Receiving a black belt in any art is an achievement, and one should be proud of it... having said that, when I received my I Dan in TKD, I was told that cho-dan meant "baby black belt" (said with a smile... but still... at no time was I ever under the impression that black belt was an end in itself). As others have said, at black belt, you are finally ready to learn something beyond the basics. Here's another comparison - at white belt, TKD (and, in general, any MA) is 95% physical, and 5% mental; that is, the skills one is learning are primarily physical, through demonstration and practice, with relatively little explanation given as to why something is done a particular way. As one improves in skills, and is promoted up the ranks, this shifts, until at black belt the emphasis is primarily mental, rather than physical. There are several reasons for this:
- one, it is a sad fact of life that, past a certain age, no matter what you do, your body is going to stop getting better, and will begin to get worse, so you must get smarter, because you aren't going to get faster!
- two, as has been mentioned, the senior student present in a class is expected to help the instructor - that means the student must begin to understand the techniques being taught well enough to critique and teach them, which requires a higher level of understanding than is required to perform them.
- three, without understanding of techniques, they are less useful. I could take any lower belt in my class and teach him/her one of the patterns I learned for IV Dan - but that won't make the student a VI Dan, it will make the person a color belt who knows a senior pattern. Instruction in MAs follows a sequence that builds on itself, because that helps students to understand the use of each technique, without which techniques cannot be applied in a meaningful fashion. Different organizations may teach the same techniques in a different sequence, but there is a reason for the sequence chosen, and until one reaches BB and has learned a reasonable variety of techniques, and can look back at what has been learned and how it inter-relates, this sequence is hard to explain, and often isn't explained. At BB ranks, the rationale behind the sequence can be taught, because the student now has enough experience to understand how the sequence builds on itself.
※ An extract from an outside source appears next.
Computed values

At the HSE06 level, the tantalum boride Ta5B6 (space group Cmmm, orthorhombic) (r2SCAN cell and atomic positions, with b > c > a) shows a ballistic conductance per unit area across the (111) plane of 0.567 ×10¹⁵ S/m². According to r2SCAN with spin–orbit coupling, the Mg-Au compound Mg3Au (space group P63/mmc, hexagonal) (structure optimized with r2SCAN) has a ballistic conductance per unit area across the (0001) plane of 0.377 ×10¹⁵ S/m², a ballistic conductance per unit area across the (10-10) plane of 0.512 ×10¹⁵ S/m², a ballistic conductance per unit area across the (11-20) plane of 0.506 ×10¹⁵ S/m² and a ballistic conductance per unit area across the (10-11) plane of 0.497 ×10¹⁵ S/m². According to r2SCAN, Ni3Sn-type Mg0.75Cd0.25 (structure optimized with r2SCAN) has a ballistic conductance per unit area across the (0001) plane of 0.480 ×10¹⁵ S/m², a ballistic conductance per unit area across the (10-10) plane of 0.523 ×10¹⁵ S/m², a ballistic conductance per unit area across the (11-20) plane of 0.540 ×10¹⁵ S/m² and a ballistic conductance per unit area across the (10-11) plane of 0.528 ×10¹⁵ S/m². According to PBEsol, the Sr-Pd-Ga compound SrPdGa3 (space group Cmcm, orthorhombic) (after r2SCAN structural relaxation, unit cell with c < a < b) has a ballistic conductance per unit area across the (111) plane of 0.386 ×10¹⁵ S/m². At the r2SCAN with spin–orbit coupling level, low-temperature Ni3Sn2 (r2SCAN-optimized geometry with lattice parameters b < a < c) shows a ballistic conductance per unit area across the (111) plane of 0.503 ×10¹⁵ S/m². At the LAK level, YRe2 (space group P63/mmc) (r2SCAN structure) shows a ballistic conductance per unit area across the (0001) plane of 0.586 ×10¹⁵ S/m², a ballistic conductance per unit area across the (10-10) plane of 0.455 ×10¹⁵ S/m², a ballistic conductance per unit area across the (11-20) plane of 0.470 ×10¹⁵ S/m² and a ballistic conductance per unit area across the (10-11) plane of 0.528 ×10¹⁵ S/m². At the r2SCAN with spin–orbit coupling level, CrB-type ZrSi (remark: not checked against measurements) shows a ballistic conductance per unit area across the (111) plane of 0.308 ×10¹⁵ S/m² and an average Sharvin conductance per unit area over all plane orientations of 0.317 ×10¹⁵ S/m². According to r2SCAN with spin–orbit coupling, MoPt2-type WPt2 (r²SCAN geometry, a < b < c setting) has a ballistic conductance per unit area across the (111) plane of 0.992 ×10¹⁵ S/m².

Black belt is a beginning - not an ending - and students who achieve the rank of BB need to be aware that I Dan is a signpost on a longer journey, not a destination in itself. The ones who think they have made it by reaching BB have missed something along their journey - and are more likely to drop out in the year or so after testing, especially if they are not allowed to rest on their laurels by their seniors, as some expect. Having set their sights on the destination of BB, they need to find a new goal - a higher rank, instructor status, etc.